If you aren’t bringing at least one Hambow on your team you’re going to lose. Period. If you bring an Ele you are more than likely going to lose. Period. If you bring a Necro he’s a free kill without peels. Period.
This is what happens when you throw wads of options at the players – they will only pick a few of them and dominate with them until the devs introduce another set of options to dominate with.
If anything, Customization discourages competition rather than encourages it because once you’ve figured out the dominant build it’s pretty much over. Unless they use the same build, you’re going to beat them repeatedly.
This upcoming patch is not going to fix this problem. It will, if anything, irritate it further by creating yet more monster builds and exclusion. Elementalists might come back, but it will be at another classes’ expense – possibly Ranger’s.

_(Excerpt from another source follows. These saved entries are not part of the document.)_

Relaxed structures: BaLaO2Cl

In BaLaO2Cl, every La atom was replaced by Y or Lu. Each began in the structure of BaLaO2Cl, and the atoms and the lattice relaxed within its symmetry.

BaLaO2Cl (P4mm), relaxed in PBEsol (VASP):
{"group": "P4mm", "cell": {"a": 4.311, "c": 6.688}, "sites": [["Ba", "1a", 0, 0, 0.9977], ["Cl", "1b", 0.5, 0.5, 0.7732], ["La", "1b", 0.5, 0.5, 0.3336], ["O", "2c", 0, 0.5, 0.2108]]}

BaLaO2Cl (P4mm), relaxed in LDA (Quantum ESPRESSO):
{"group": "P4mm", "cell": {"a": 4.29, "c": 6.537}, "sites": [["Ba", "1a", 0, 0, 0.9918], ["Cl", "1b", 0.5, 0.5, 0.7795], ["La", "1b", 0.5, 0.5, 0.3344], ["O", "2c", 0, 0.5, 0.2101]]}

BaLaO2Cl (P4mm), relaxed in BLYP (SIESTA):
{"group": "P4mm", "cell": {"a": 4.429, "c": 6.957}, "sites": [["Ba", "1a", 0, 0, 0.0023], ["Cl", "1b", 0.5, 0.5, 0.7652], ["La", "1b", 0.5, 0.5, 0.3329], ["O", "2c", 0, 0.5, 0.2128]]}

BaYO2Cl (P4mm), relaxed in PBEsol (VASP):
{"group": "P4mm", "cell": {"a": 4.199, "c": 6.361}, "sites": [["Ba", "1a", 0, 0, 0.9961], ["Cl", "1b", 0.5, 0.5, 0.7531], ["O", "2c", 0, 0.5, 0.2239], ["Y", "1b", 0.5, 0.5, 0.329]]}

BaYO2Cl (P4mm), relaxed in LDA (Quantum ESPRESSO):
{"group": "P4mm", "cell": {"a": 4.175, "c": 6.215}, "sites": [["Ba", "1a", 0, 0, 0.9895], ["Cl", "1b", 0.5, 0.5, 0.7586], ["O", "2c", 0, 0.5, 0.2243], ["Y", "1b", 0.5, 0.5, 0.3292]]}

BaLuO2Cl (P4mm), relaxed in PBEsol (VASP):
{"group": "P4mm", "cell": {"a": 4.147, "c": 6.308}, "sites": [["Ba", "1a", 0, 0, 0.9952], ["Cl", "1b", 0.5, 0.5, 0.7444], ["Lu", "1b", 0.5, 0.5, 0.3306], ["O", "2c", 0, 0.5, 0.2279]]}

BaLuO2Cl (P4mm), relaxed in BLYP (SIESTA):
{"group": "P4mm", "cell": {"a": 4.243, "c": 6.611}, "sites": [["Ba", "1a", 0, 0, 0.9998], ["Cl", "1b", 0.5, 0.5, 0.7358], ["Lu", "1b", 0.5, 0.5, 0.3306], ["O", "2c", 0, 0.5, 0.2299]]}

BaLuO2Cl (P4mm), held on the lattice of BaLaO2Cl, relaxed in r2SCAN (VASP):
{"group": "P4mm", "cell": {"a": 4.36, "c": 6.757}, "sites": [["Ba", "1a", 0, 0, 0.0195], ["Cl", "1b", 0.5, 0.5, 0.7205], ["Lu", "1b", 0.5, 0.5, 0.3233], ["O", "2c", 0, 0.5, 0.2314]]}

BaLuO2Cl (P4mm), held on the lattice of BaLaO2Cl, relaxed in PBEsol (VASP):
{"group": "P4mm", "cell": {"a": 4.311, "c": 6.689}, "sites": [["Ba", "1a", 0, 0, 0.0191], ["Cl", "1b", 0.5, 0.5, 0.7214], ["Lu", "1b", 0.5, 0.5, 0.3247], ["O", "2c", 0, 0.5, 0.2304]]}

Relaxed surfaces of TaMn (Pm-3m)

Miller indices refer to the conventional cell with roughly a = 3.0 Å. A slab's termination, or an adsorbate's site, needn't be the most stable one. Unless it was free, the lattice is the bulk crystal's, which may come from another functional.

A (110) slab (7 Mn and 7 Ta atoms), relaxed in PBEsol:
14
Lattice="3.0257 0 0 0 4.279 0 0 0 27.737" pbc="T T F"
Ta 0 2.14 7.459
Mn 1.513 0 7.609
Ta 0 0 9.578
Mn 1.513 2.14 9.585
Mn 1.513 0 11.739
Ta 0 2.14 11.73
Ta 0 0 13.869
Mn 1.513 2.14 13.869
Mn 1.513 0 15.998
Ta 0 2.14 16.007
Ta 0 0 18.159
Mn 1.513 2.14 18.152
Mn 1.513 0 20.128
Ta 0 2.14 20.278

A (211) slab (13 Mn and 13 Ta atoms), relaxed in PBEsol:
26
Lattice="4.279 0 0 0 5.2407 0 0 0 29.7229" pbc="T T F"
Ta 0 1.687 7.58
Mn 0 4.406 7.676
Ta 2.14 5.21 8.621
Mn 2.14 2.539 8.71
Mn 0 0.907 9.909
Ta 0 3.518 9.91
Ta 2.14 1.745 11.146
Mn 2.14 4.38 11.151
Ta 0 0.004 12.401
Mn 0 2.623 12.402
Mn 2.14 0.87 13.628
Ta 2.14 3.49 13.624
Ta 0 1.747 14.861
Mn 0 4.367 14.861
Ta 2.14 0.004 16.099
Mn 2.14 2.624 16.095
Mn 0 0.871 17.321
Ta 0 3.49 17.322
Ta 2.14 1.748 18.577
Mn 2.14 4.354 18.572
Mn 0 2.587 19.814
Ta 0 5.217 19.813
Mn 2.14 0.955 21.013
Ta 2.14 3.524 21.101
Mn 0 4.328 22.047
Ta 0 1.807 22.143

A (111) slab (9 Mn and 9 Ta atoms), relaxed in PBEsol with the first 8 atoms held:
18
Lattice="4.279 0 0 2.1395 3.7057 0 0 0 29.7486" pbc="T T F"
Mn 4.279 2.47 11.817
Ta 0 0 12.691
Mn 2.14 1.235 13.564
Ta 4.279 2.47 14.438
Mn 0 0 15.311
Ta 2.14 1.235 16.184
Mn 4.279 2.47 17.058
Ta 0 0 17.931
Ta 0 0 7.621
Mn 2.14 1.235 8.427
Ta 4.279 2.47 9.135
Mn 0 0 10.037
Ta 2.14 1.235 10.933
Mn 2.14 1.235 18.822
Ta 4.279 2.47 19.694
Mn 0 0 20.59
Ta 2.14 1.235 21.381
Mn 4.279 2.47 22.013

A (210) slab (12 Mn and 12 Ta atoms), relaxed in PBEsol with the first 10 atoms held:
24
Lattice="3.0257 0 0 0 6.7657 0 0 0 30.4611" pbc="T T F"
Mn 1.513 0.677 12.186
Ta 0 2.706 12.863
Mn 1.513 4.736 13.539
Ta 0 0 14.216
Mn 1.513 2.03 14.892
Ta 0 4.059 15.569
Mn 1.513 6.089 16.245
Ta 0 1.353 16.922
Mn 1.513 3.383 17.599
Ta 0 5.413 18.275
Ta 0 0.129 7.585
Mn 1.513 1.935 8.273
Ta 0 3.994 8.721
Mn 1.513 6.059 9.436
Ta 0 1.361 10.193
Mn 1.513 3.407 10.805
Ta 0 5.4 11.487
Mn 1.513 0.659 18.929
Ta 0 2.697 19.64
Mn 1.513 4.728 20.274
Ta 0 0.005 21.035
Mn 1.513 2.111 21.552
Ta 0 4.021 22.324
Mn 1.513 5.887 22.758
Relaxed structures: PtSSe

Sheets with different numbers of (100) layers were taken from layered PtSSe, stacked as in the bulk. Indices refer to the conventional cell of the ordered crystal (C2/m). On the hexagonal axes of the simpler crystal in which S and Se aren't told apart, (100) is of the type {0001}. Each sheet stands free in vacuum, and its atoms and in-plane lattice relaxed.

PtSSe (C2/m), relaxed in rev-vdW-DF2 (Quantum ESPRESSO):
{"group": "C2/m", "cell": {"a": 11.746, "b": 3.682, "c": 6.375, "beta": 122.49}, "sites": [["Pt", "4i", 0.2491, 0, 0.2563], ["S", "4i", 0.1268, 0.5, 0.2949], ["Se", "4i", 0.1191, 0, 0.7871]]}

A sheet of PtSSe (C2/m), 1 layer, relaxed in rev-vdW-DF2 (Quantum ESPRESSO):
6
Lattice="3.6247 0 0 0 6.2828 0 0 0 15.5985" pbc="T T F"
Se 0 2.079 6.463
S 1.812 5.217 6.555
Pt 1.812 3.168 7.808
Pt 0 6.225 7.791
S 0 4.177 9.043
Se 1.812 1.031 9.135

A sheet of PtSSe (C2/m), 2 layers, relaxed in rev-vdW-DF2 (Quantum ESPRESSO):
12
Lattice="3.646 0 0 0 6.3187 0 0 0 20.5423" pbc="T T F"
Se 0 2.088 6.378
S 1.823 5.247 6.462
Pt 1.823 3.186 7.716
Pt 0 6.259 7.701
S 0 4.197 8.931
Se 1.823 1.036 9.021
Se 1.823 5.22 11.521
S 0 2.059 11.611
Pt 1.823 3.07 12.826
Pt 0 6.316 12.841
S 1.823 1.009 14.08
Se 0 4.168 14.165

A sheet of PtSSe (C2/m), 3 layers, relaxed in rev-vdW-DF2 (Quantum ESPRESSO):
18
Lattice="3.656 0 0 0 6.3347 0 0 0 25.4861" pbc="T T F"
Se 0 2.095 6.341
S 1.828 5.261 6.424
Pt 1.828 3.195 7.675
Pt 0 6.275 7.659
S 0 4.209 8.884
Se 1.828 1.039 8.973
Se 1.828 5.23 11.429
S 0 2.065 11.512
Pt 1.828 3.076 12.736
Pt 0 6.332 12.75
S 1.828 1.008 13.974
Se 0 4.178 14.057
Se 0 2.034 16.513
S 1.828 5.199 16.602
Pt 1.828 3.133 17.827
Pt 0 6.213 17.811
Se 1.828 0.978 19.145
S 0 4.147 19.062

This is a terrible competitive environment, and encourages PvP to just be a place to farm gold and get gear faster than repeated dungeon runs.
Is that acceptable?
III. What Focus Requires From Classes
First, to accomplish this vision, classes need to be looked at with a narrow vision rather than a broad one. The total package must be broad but the pieces smaller, MUCH smaller than they are now.
If the favored mode is indeed conquest, then each class needs to fulfill its role in that game mode in a specific way that no other class can.
Here are four roles I think the eight classes could be built around, with the 5th member providing more of one of the roles to add an additional strategic layer that differentiates each team’s strategy.
1) Duelist – focuses on single engagements and point control. Their goal is to kick someone off the point and kill them, but require help if they are outnumbered because their abilities are limited to handling that single opponent.
Ideal professions: Ranger vs. Warrior.
2) Support – focuses on team engagements and scaling their fights with size. Their goal is to either give their teammates a boost in an area or make life hell for the other team in that area. They are quite vulnerable if left alone, however, and require help if they are cornered.
Ideal professions: Necromancer vs. Guardian.
3) Assassin – focuses on speed and fast time to kill. They use stealth to sneak up on people and sucker punch them, quickly changing the tide of battle if they are successful and throwing airballs if they screw up. It’s a very challenging role that will attract the most elite technician players, and will frighten your opponent if executed well.
Ideal professions: Thief and Mesmer.
4) Hunter
These classes focus on killing Assassins and controlling the map. They would have the unique ability to have a radar effect on their map that lets them see enemy icons in a wider radius. Their priorities are their challenge, and, like Assassin, are not an easy role to do by any means. If they screw up they’ll win pointless fights that put the team behind and get snowballed. They are the shot callers on their team, having more information than anyone, but have to act on that information decisively.